More Than Wow.
I used to be a magician.
An honest-to-God, I-do-this-for-a-living Magician. And a juggler too. And a comedian. But let’s talk about the magic part. I spent a lot of time by myself, learning how to hide coins and cards and make birds appear from nowhere. I had an illusion built that allowed me to cut myself in half on stage. At one point I opened my show by pulling a large, heavy, bowling ball from a thin briefcase. I could do some cool sh*t, man.
But it was all just an illusion. Well-practiced illusion that took a lot of time, effort, and sometimes money. And some people, usually the under-7 crowd, thought I was really cool. Because I could do cool stuff. Don’t even get me started on how I ended my show with a straitjacket escape or riding a six-foot unicycle while juggling flaming torches, or how I could steal a watch from someone’s wrist. Like I said: cool sh*t was done, and I was the doer.
I was not alone. Sometimes I went to magic shows and magic conventions where other doers of cool stuff gathered. Most of them did cooler stuff than I could dream of. Most of them knew it. They traded in secrets and had secret-sounding names like The Incredible Jimmy or the Mysterious Mike. Most of them knew more about the dark arts (the dork arts?) than they did about the deeper mysteries, like, you know, talking to girls. We traded not in wonder but in cheap parlour tricks. We got off on the very temporary, stunned, reactions of others. If you know me at all it shouldn’t surprise you to know I bored of this quickly and wondered if there wasn’t more to it.
And then one day I went to a Cirque du Soleil show and saw a guy fly. For real. And my heart leapt. There was no magic – I could see the thick wires above the stage, no effort made to conceal them. But there he was flying all the same. It was part of a story so compelling that the how was irrelevant. And there was no applause cue, no “look at what I can do.” Just wonder. It bypassed my head and went straight to my heart and I didn’t jump straight to “how did he do that” because how he did it wasn’t remotely relevant. The story mattered. The wonder mattered. It’s stayed with me – that feeling – longer than any magic trick I ever saw.
Photography, and probably almost any art, has its own cheap tricks. We rely on them when we miss the moment, the story isn’t compelling, the light’s not “popping”, or our composition doesn’t quite work. We polish our turds furiously in the hopes that they’ll look better with a little misdirection. And they do. But they get a “wow” and are immediately forgotten. We sharpen, we saturate, we HDR, we filter, we Photoshop Action the shit out of photographs that never had a chance because they never had a heart, a story, a vision. They are met with the kind of wonder reserved for those that don’t know it’s just an illusion, it’s brief, and it’s uninspired, and worse: it’s uninspiring.

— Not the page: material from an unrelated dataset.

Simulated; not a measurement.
{"formula": "Fr2TlScF6", "space_group": "Fm-3m", "property": "elastic stiffness", "method": {"name": "r²SCAN, from the stresses under strains of about 1% with the atoms relaxed, at 0 K", "program": "dft", "known_error": "In our tests of r²SCAN on semiconductors and insulators without moments, the bulk modulus was typically 6% from the measured one (167 crystals), and the shear modulus 4%, mostly too high (57)."}, "notes": ["The constants are the independent ones, in Voigt's notation.", "The first three moduli are a polycrystal's, as Hill's means of Reuss's and Voigt's bounds, and they give the sound speeds and the Debye temperature. The hydrostatic bulk modulus is a single crystal's, in the limit of zero pressure. The minimum conductivity is Cahill's estimate of what vibrations alone would carry in the same solid fully disordered, at high temperature, and isn't the crystal's.", "An elastically stable crystal can still have unstable vibrations.", "The values leave out spin–orbit coupling.", "The remaining notes are on the crystal's structure and ground state.", "Nearly all the compounds of Fr from which the hull is built are copies of like elements' compounds, so a missing competing phase is likelier than usual.", "The gap of a halide in r²SCAN is typically 25 to 35% too narrow, by our tests.", "With spin–orbit coupling a gap in r²SCAN is usually too narrow, so it needn't be nearer the real one than the gap without."], "structure": {"cell": {"a": 9.441}, "sites": [["Fr", "8c", 0.25, 0.25, 0.25], ["Tl", "4a", 0, 0, 0], ["Sc", "4b", 0.5, 0.5, 0.5], ["F", "24e", 0.2858, 0, 0]], "relaxed_in": "r²SCAN", "starting_structure": "a guess, made by putting other elements into another crystal's structure, with its cell estimated from like compounds, by learned potentials and a fit to DFT's volumes"}, "values": {"bulk_modulus_GPa": 38.0, "shear_modulus_GPa": 14.9, "young_modulus_GPa": 39.6, "poisson_ratio": 0.33, "elastically_stable": true, "elastic_constants_GPa": {"C11": 69.1, "C12": 22.5, "C44": 11.0}, "density_g_per_cm3": 6.39, "hydrostatic_bulk_modulus_GPa": 38.0, "bulk_modulus_bounds_GPa": [38.0, 38.0], "shear_modulus_bounds_GPa": [14.0, 15.9], "universal_anisotropy_index": 0.7, "bulk_over_shear_modulus": 2.54, "young_moduli_along_x_y_z_GPa": [58.0, 58.0, 58.0], "linear_compressibilities_along_x_y_z_per_TPa": [8.76, 8.76, 8.76], "longitudinal_sound_speed_km_per_s": 3.01, "transverse_sound_speed_km_per_s": 1.53, "mean_sound_speed_km_per_s": 1.71, "debye_temperature_K": 185, "minimum_lattice_thermal_conductivity_W_per_m_K": 0.44}, "ground_state": {"method": "r²SCAN", "program": "dft", "energy_above_hull_meV_per_atom": 0, "magnetic_order": "none"}, "run_times": {"this_property": ["r²SCAN relaxation in a fixed cell for the elastic constants, 2 runs (10 atoms, 5×5×5 k-mesh, 5 steps): 22 to 38 s each on 16 vCPUs (Intel Xeon)."]}}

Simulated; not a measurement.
{"formula": "BaTiO3", "space_group": "R3m", "property": "point defect", "of": {"defect": "Ba vacancy"}, "method": {"name": "HSE06 supercell at one k-point, with the atoms relaxed from where r²SCAN left them after a search in PBEsol, and corrected for its size, with r²SCAN's changes of energy in a larger supercell of 130 atoms", "program": "VASP 6.6.1, with our DFT code for the band gap and the permittivities, and pydefect 0.10.1 for the correction", "known_error": "This sort of defect wasn't checked systematically, but donors' levels deeper than 0.1 eV were 0.3 eV from measured ones on average, and anion vacancies' 0.5 eV; those tests had no larger supercell and no relaxation in the hybrid."}, "notes": ["Charges from +2 to −2 were calculated, in a supercell of 60 atoms whose images lie 9.8 Å apart. There, at one mean-value k-point, away from Γ, VASP relaxed 38 defect structures with PBEsol, and then, with r²SCAN, the best at each charge that the defect held. A relaxation stops, often at its first step in the second functional, once it is predicted to gain under 4 meV more in the first or 8 meV in the second, and that gain is counted. One that runs out of steps may have up to 50 meV left. The size correction (after Kumagai and Oba) uses a static permittivity of 24 to 46 by axis.", "At a charge of 0 or above, the vacancy's holes can bond the anions around it in many ways. So further starting structures brought those anions together, or moved one towards the empty site. The most promising new structures, if any, were also relaxed in r²SCAN, and count where it finds them clearly lower. A still lower one isn't ruled out.", "Only the nearest neighbours are listed, so longer bonds may be left out.", "In such a compound of Ti, HSE06's gap may be too wide as well as too narrow, and the levels' depths err with it.", "The remaining notes are on the crystal's structure and ground state.", "The gap in r²SCAN is typically 20 to 30% too narrow, by our tests."], "caution": "Some of these results are doubtful; see the notes after them.", "structure": {"cell": {"a": 5.68, "c": 6.994}, "sites": [["Ba", "3a", 0, 0, 0], ["Ti", "3a", 0, 0, 0.4865], ["O", "9b", 0.1635, 0.8365, 0.3496]], "relaxed_in": "r²SCAN", "starting_structure": "a measured one from the Crystallography Open Database"}, "values": {"host_band_gap_eV": 4.2, "stable_charges": null, "transition_levels": [{"charges": "+2/-2", "above_valence_band_eV": null, "below_conduction_band_eV": null}]}, "ground_state": {"method": "r²SCAN", "program": "our DFT code", "energy_above_hull_meV_per_atom": 0, "magnetic_order": "none"}, "notes_on_the_results": {"notes": ["VASP then relaxed the perfect cell and five of the defect's structures in HSE06, on the same lattice. The perfect cell's atoms moved by up to 0.03 Å, which gained 0.13 eV, and the defect's structures were given the same moves beforehand. The valence-band top is the perfect cell's highest level, moved by r²SCAN's step from its k-point to the true top. The gap of 4.20 eV is HSE06's by our DFT code on r²SCAN's structure, plus the 0.24 eV by which relaxing widened it at the cell's k-point.", "The study in r²SCAN has these doubts. The closed shell at a charge of 0 came out unstable beside a stable open one, from whose structure it wasn't started. So a lower form or spin of it may have been missed, and its energy and levels aren't settled. The hybrid started only from its structures, so a level beside a charge of 0 isn't settled here either.", "With r²SCAN, VASP also relaxed the states that are stable or nearly so in a larger supercell, of 130 atoms whose images lie 12.7 Å apart, and corrected them likewise. That changed their energies by +0.03 eV at +2, +0.03 eV at +1, +0.08 eV at 0 and −0.01 eV at −2. HSE06 wasn't run in that cell, and its energies at those charges are given the same changes.", "As the Fermi level rises through the gap, the defect's charge seems to go from +2 to −2. (+2/−2) isn't settled, and came out 0.96 eV above the valence-band top and 3.24 eV below the conduction-band bottom. It takes more than one electron at once (negative U), and there the charge +1 lies 0.00 eV higher, 0 lies 0.30 eV higher and −1 lies 0.44 eV higher.", "Counting from the valence-band top, the study from r²SCAN's energies, in HSE06's gap of 3.96 eV on r²SCAN's structure, has (+2/+1) at 0.76 eV; (+1/−2) at 0.79 eV. Not all of that study's levels are settled.", "At a charge of −2, its 12 nearest O (at first 2.76 to 2.94 Å away) move about 0.05 Å outwards. At a charge of +2, one O atom nearby moves 1.8 Å towards the site, and then has 2 O at 1.45 Å.", "At a charge of 0 it can rearrange, but the best such structure that was found misses being stable by 0.30 eV where it comes nearest: one O atom nearby moves 1.3 Å, and then has 1 O at 1.46 Å.", "The defect's own relaxation in HSE06 gained 0.21 eV at +2, 0.16 eV at +1, 0.08 eV at 0, 0.34 eV at −1 and 0.36 eV at −2.", "The following capture's numbers are only for information, and aren't settled, since one of its two states isn't counted as stable. At a charge of +2 the defect can capture an electron from the conduction-band bottom, which frees 3.23 eV. Its luminescence isn't settled, since with the atoms held the charge of +1 didn't stay on the defect, so these numbers are only for information. The atoms then move, by 4.9 amu^½ Å in mass-weighted distance, and give 2.97 eV to phonons, so the emission peaks at 0.26 eV. Of that relaxation, 0.08 eV is the correction for the cell's size, mostly for the ions' polarisation beyond it. The motion and its forces are only those within the cell. By the forces that set off that motion, the phonons' mean energy is 13 meV, and so the Huang–Rhys factor is 228. That makes the band 0.46 eV wide at half its height in the cold, and 0.93 eV at 300 K. The two states' parabolas cross 0.01 eV up, which is the classical barrier to capture without light. Any error in HSE06's gap passes into these energies. This capture is at the level (+2/+1), 0.97 eV above the valence-band top and 3.23 eV below the conduction-band bottom. That isn't among the levels above, since the state at a charge of +1 misses being stable by 0.00 eV where it comes nearest. In that state, with one unpaired electron and 90% of the atoms' spin on two O, one O atom nearby moves 1.6 Å, and then has 1 O at 1.32 Å."]}, "run_times": {"this_property": ["Our DFT code, r²SCAN single point, 2 runs (5 atoms): 6 s (128 k-points) and 8 s (9×9×9 k-mesh) on 4 vCPUs (AMD EPYC).", "Our DFT code, HSE06 single point with band energies (5 atoms, 128 k-points, bands at 2 k-points): 14 s on 16 vCPUs (AMD EPYC).", "Our DFT code, r²SCAN single point with band energies (5 atoms, 250 k-points, bands at 4 k-points): 6 s on 4 vCPUs (AMD EPYC).", "Our DFT code, r²SCAN DFPT Γ-point phonons, permittivity and Born charges with their ground state (5 atoms, 128 k-points, further k-points of its own for the field's response): 19 s on 4 vCPUs (AMD EPYC).", "pydefect, finite-size charge corrections, 43 runs: 2 to 4 s each on 4 vCPUs, summing to 1.8 min.", "Its runs, timed or not, include those on the perfect crystal, and the semilocal search for the defect's structures."]}}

We polish our turds furiously in the hopes that they’ll look better with a little misdirection. And they do. But they get a “wow” and are immediately forgotten.

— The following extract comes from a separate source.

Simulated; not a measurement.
{"formula": "NdCoSi2", "space_group": "Cmcm", "property": "electric field gradients and quadrupole couplings", "method": {"name": "r²SCAN", "program": "our DFT code", "known_error": "In our tests on 74 crystals, 83 quadrupole couplings of various elements lay typically 10% from the measured ones, and within 25% four times in five, though small ones can be far off."}, "notes": ["The gradients are for atoms at rest. Vzz is the tensor's principal value of largest size. A coupling is the size of eQVzz/h, for the isotope's tabulated quadrupole moment Q (Stone, IAEA, INDC(NDS)-0833, 2021). A site's number counts its element's sites in the structure's order.", "In our tests on five metals of lanthanides with 4f in the core, each relaxed in both codes, our DFT code's and VASP's gradients at atoms other than the lanthanide and Pt differed by up to a quarter, and small ones and their asymmetries by more.", "Any hyperfine field from the 4f moments of Nd is left out.", "The remaining notes are on the crystal's structure and ground state.", "Nd is calculated as trivalent, with its 4f electrons held in the core, so their moment and levels are left out. Its PAW file is pslibrary's, regenerated with an added f projector that was set by agreement with VASP."], "caution": "Some of these results are doubtful; see the notes after them.", "structure": {"cell": {"a": 4.154, "b": 16.311, "c": 4.044}, "sites": [["Nd", "4c", 0, 0.1079, 0.25], ["Co", "4c", 0, 0.3183, 0.25], ["Si", "4c", 0, 0.4559, 0.25], ["Si", "4c", 0, 0.75, 0.25]], "relaxed_in": "r²SCAN", "starting_structure": "a calculated one from the Materials Project"}, "values": {"sites": {"Nd": {"Vzz_1e21_V_per_m2": null}, "Co": {"Vzz_1e21_V_per_m2": 0.65, "asymmetry": 0.82, "Vzz_axis": "along a", "isotope": "59Co", "quadrupole_coupling_size_MHz": 6.57, "highest_NQR_line_MHz": 1.31}, "Si1": {"Vzz_1e21_V_per_m2": 2.81, "asymmetry": 0.29}, "Si2": {"Vzz_1e21_V_per_m2": -2.34, "asymmetry": 0.64}}}, "ground_state": {"method": "r²SCAN", "program": "our DFT code", "energy_above_hull_meV_per_atom": 0, "magnetic_order_without_4f_moments": "none"}, "notes_on_the_results": {"notes": ["In 10²¹ V/m², Vzz comes out as +4.48 (asymmetry 0.54) at Nd. That isn't given as a value, since the 4f electrons are frozen as a round shell, which leaves out their own gradient.", "By Löwdin's projections, Co's d orbitals hold 8.05 electrons, and dxy + dx²−y² − (dxz + dyz)/2 − dz² is +0.01, with z along the axis of Vzz. These counts move charge from anions to cations, so they compare only between sites with like neighbours, and to about 0.03 electron. A positive imbalance makes Vzz more positive, but uneven p orbitals, which aren't counted, often outweigh it.", "At Si1 and Si2, a coarser mesh of k-points may change the gradient by up to a quarter, or by 0.04 × 10²¹ V/m² where it is small.", "Where the asymmetry is near 1, Vzz's sign and axis say little."]}, "run_times": {"this_property": ["Our DFT code, r²SCAN single point with electric field gradients, 2 runs (8 atoms): 14 s (1,350 k-points) and 18 s (2,940 k-points) on 16 vCPUs (AMD EPYC).", "Our DFT code, r²SCAN single point (8 atoms, 630 k-points): 29 s on 4 vCPUs (AMD EPYC).", "Together these used 10 vCPU-minutes."]}}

I’m not writing this so much as criticism for others (though perhaps an observation) but as a reminder to myself to remain defiant about these cheap tricks (because I’ve had my share of them), to settle for nothing less than images that are honest and good because they connect in truly human ways, that tell stories and affect change, and embrace craft not gimmicks. This becomes more and more important because in the high-noise / low-signal times in which we create and share our photographs we will see a law of diminishing returns at work; it will take more and more saturation, more sharpness, more dynamic range and more flavour-of-the-day to get and keep the attention of others, until our senses are completely numb. I don’t believe these diminishing returns affect good storytelling, and honest humanity. We have hungered for them for centuries despite an endless supply.
It will take more and more saturation, more sharpness, more dynamic range and more flavour-of-the-day to get and keep the attention of others, until our senses are completely numb.

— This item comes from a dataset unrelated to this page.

23.969], [-4.032, 0.624, 23.954], [-7.825, 4.714, 24.037], [-14.401, 4.725, 24.812], [-10.504, 0.657, 24.832], [-2.926, 3.336, 24.813], [-6.677, 2.003, 24.842], [-1.845, 0.643, 26.21], [-13.324, 2.039, 26.249], [-5.646, 4.754, 26.428], [-9.467, 3.402, 26.457], [-0.72, 3.342, 26.982], [-12.132, 4.744, 26.995], [-4.54, 2.021, 27.162], [-8.308, 0.683, 27.065]]}, "structure_relaxed_in_r2scan": {"lattice_angstrom": [[0.0, 5.44, 0.0], [-15.386, 0.0, 0.0], [-4.055, 0.662, 43.954]], "species": ["Bi", "Bi", "Bi", "Bi", "Zr", "Zr", "Zr", "Zr", "Zr", "Si", "Zr", "Si", "Zr", "Si", "Zr", "Zr", "Si", "Si", "Zr", "Si", "Si", "Si", "Si", "Si", "Si", "Si", "Si", "Si", "Si", "Si", "Si", "Si", "Si", "Si", "Si", "Si", "Si", "Si", "Si", "Si", "Si", "Si", "Si", "Si", "Si", "Si", "Si", "Si", "Si", "Si", "Si", "Si", "Si", "Si", "Si", "Si", "Si", "Si", "Si", "Si", "Si", "Si", "Si", "Si", "Si", "Si", "Si", "Si", "Si", "Si", "Si", "Si", "Si", "Si", "Si", "Si", "Si", "Si", "Si", "Si", "Si", "Si", "Si", "Si", "Si", "Si", "Si", "Si", "Si", "Si", "Si", "Si", "Si", "Si", "Si", "Si", "Si", "Si", "Si", "Si", "Si", "Si", "Si", "Si", "Si", "Si", "Si", "Si", "Si", "Si", "Zr", "Si", "Zr", "Si", "Si", "Si", "Si", "Zr", "Si", "Zr", "Zr", "Zr", "Si", "Zr", "Zr", "Zr", "Zr", "Bi", "Bi", "Bi", "Bi", "Zr", "Zr", "Zr", "Zr", "Bi", "Bi", "Bi", "Bi", "Bi", "Bi", "Bi", "Bi", "Zr", "Zr", "Zr", "Zr", "Bi", "Bi", "Bi", "Bi", "Zr", "Zr", "Zr", "Zr", "Zr", "Zr", "Zr", "Zr", "Bi", "Bi", "Bi", "Bi", "Bi", "Bi", "Bi", "Bi", "Zr", "Zr", "Zr", "Zr"], "cartesian_positions_angstrom": [[-10.405, 4.342, -15.226], [-14.302, 3.073, -15.043], [-6.572, 0.166, -14.942], [-2.865, 1.859, -14.845], [-13.092, 0.3, -14.86], [-9.334, 1.602, -14.771], [-1.447, 4.484, -14.507], [-5.674, 2.874, -14.438], [-11.983, 2.814, -13.197], [-11.03, 0.389, -12.941], [-0.442, 1.59, -12.881], [-7.664, 1.696, -12.676], [-8.379, 4.394, -12.639], [-2.759, 0.224, -12.333], [-5.506, 0.11, -11.974], [-3.163, 2.953, -11.833], [-0.632, 4.244, -11.748], [-5.928, 2.905, -11.631], [-13.414, 5.384, -11.716], [-9.839, 2.206, -11.658], [-13.904, 2.718, -11.33], [-10.829, 4.276, -11.223], [-7.684, 5.315, -9.893], [-1.963, 1.532, -9.735], [-3.706, 5.343, -9.784], [-0.169, -0.004, -9.653], [-5.727, 1.35, -9.636], [-9.534, 1.314, -9.52], [-13.582, 1.383, -9.438], [-11.525, 0.072, -9.394], [-7.639, 4.116, -7.825], [-3.829, 4.096, -7.756], [-1.949, 2.698, -7.688], [-0.067, 4.089, -7.702], [-5.74, 2.72, -7.719], [-9.562, 2.767, -7.69], [-11.542, 4.041, -7.605], [-13.51, 2.757, -7.576], [-13.479, 1.336, -5.724], [-9.579, 1.367, -5.785], [-5.76, 1.362, -5.783], [-1.942, 1.359, -5.764], [-11.524, 0.021, -5.74], [-7.665, -0.018, -5.824], [-3.853, -0.013, -5.792], [-0.026, -0.0, -5.77], [-11.539, 4.08, -3.846], [-7.693, 4.08, -3.846], [-3.846, 4.08, -3.846], [0.0, 4.08, -3.846], [-9.616, 2.72, -3.846], [-5.77, 2.72, -3.846], [-1.923, 2.72, -3.846], [-13.462, 2.72, -3.846], [-9.616, 1.36, -1.923], [-5.77, 1.36, -1.923], [-1.923, 1.36, -1.923], [-13.462, 1.36, -1.923], [-7.693, 0.0, -1.923], [-3.846, 0.0, -1.923], [0.0, 0.0, -1.923], [-11.539, 0.0, -1.923], [-7.693, 4.08, 0.0], [-3.846, 4.08, 0.0], [0.0, 4.08, 0.0], [-11.539, 4.08, 0.0], [-5.77, 2.72, 0.0], [-1.923, 2.72, 0.0], [-13.462, 2.72, 0.0], [-9.616, 2.72, 0.0], [-5.77, 1.36, 1.923], [-1.923, 1.36, 1.923], [-13.462, 1.36, 1.923], [-9.616, 1.36, 1.923], [-3.846, 0.0, 1.923], [0.0, 0.0, 1.923], [-11.539, 0.0, 1.923], [-7.693, 0.0, 1.923], [-3.846, 4.08, 3.846], [0.0, 4.08, 3.846], [-11.539, 4.08, 3.846], [-7.693, 4.08, 3.846], [-1.923, 2.72, 3.846], [-13.462, 2.72, 3.846], [-9.616, 2.72, 3.846], [-5.77, 2.72, 3.846], [-1.893, 1.377, 5.783], [-13.465, 1.376, 5.795], [-9.657, 1.346, 5.778], [-5.757, 1.327, 5.726], [0.016, -0.013, 5.808], [-11.563, -0.025, 5.812], [-7.72, 0.014, 5.723], [-3.811, 0.012, 5.773], [-5.736, 2.798, 7.539], [-7.738, 4.022, 7.567], [-1.89, 2.751, 7.705], [-3.804, 4.11, 7.711], [-13.476, 2.715, 7.748], [-11.559, 4.088, 7.795], [-15.376, 4.138, 7.801], [-9.661, 2.678, 7.735], [-7.703, 0.073, 9.322], [-5.748, 1.423, 9.379], [-1.903, 1.394, 9.614], [-3.781, 0.016, 9.674], [-13.492, 1.304, 9.656], [-11.551, 5.385, 9.806], [-0.037, 5.351, 9.874], [-9.628, 1.348, 9.75], [-9.325, 3.858, 10.9], [-6.884, 2.449, 11.18], [-5.963, 5.005, 11.322], [-13.443, 2.766, 11.536], [-2.253, 2.463, 11.706], [-3.338, 4.787, 12.145], [-11.229, 2.465, 12.502], [-0.303, 4.115, 12.408], [-15.09, 1.326, 12.541], [-12.261, 5.086, 12.619], [-8.681, 1.048, 12.683], [-4.715, 2.163, 12.803], [-7.66, 3.993, 13.007], [-1.883, 0.951, 14.17], [-5.488, 4.972, 14.44], [-13.296, 2.435, 14.535], [-9.75, 3.682, 14.571], [-2.853, 3.653, 14.864], [-10.712, 0.956, 14.963], [-14.482, 5.164, 14.939], [-6.858, 2.212, 14.971], [-0.637, 3.405, 16.803], [-12.213, 4.762, 16.85], [-4.481, 2.041, 16.772], [-8.407, 0.65, 16.87], [-1.798, 0.694, 17.41], [-13.332, 2.07, 17.561], [-5.651, 4.767,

What it takes to get past this stage – and most of us go through it at least once if not cyclically – is a desire for more. For deeper images. And a willingness to see the flaws in our work, the laziness in our craft, and the compromise in our vision. This is not always where I am, but where I strive to be. This is the journey, not only of photographic vision but of craft and art, and the connections that those things make possible. And maybe not everyone wants that. Maybe not everyone is there yet – it’s taken me 30 years to get to this place. But there’s got to be something more than wow, more than “how’d he do it?”
*A note. This isn’t about HDR. Or saturation. Or Photoshop. It’s about the use of tools and gimmicks without a purpose, without a heart, and without the desire to give our art, and our audiences, a chance at something more. It’s about the desire to give them something more than the photographic equivalent of soda pop.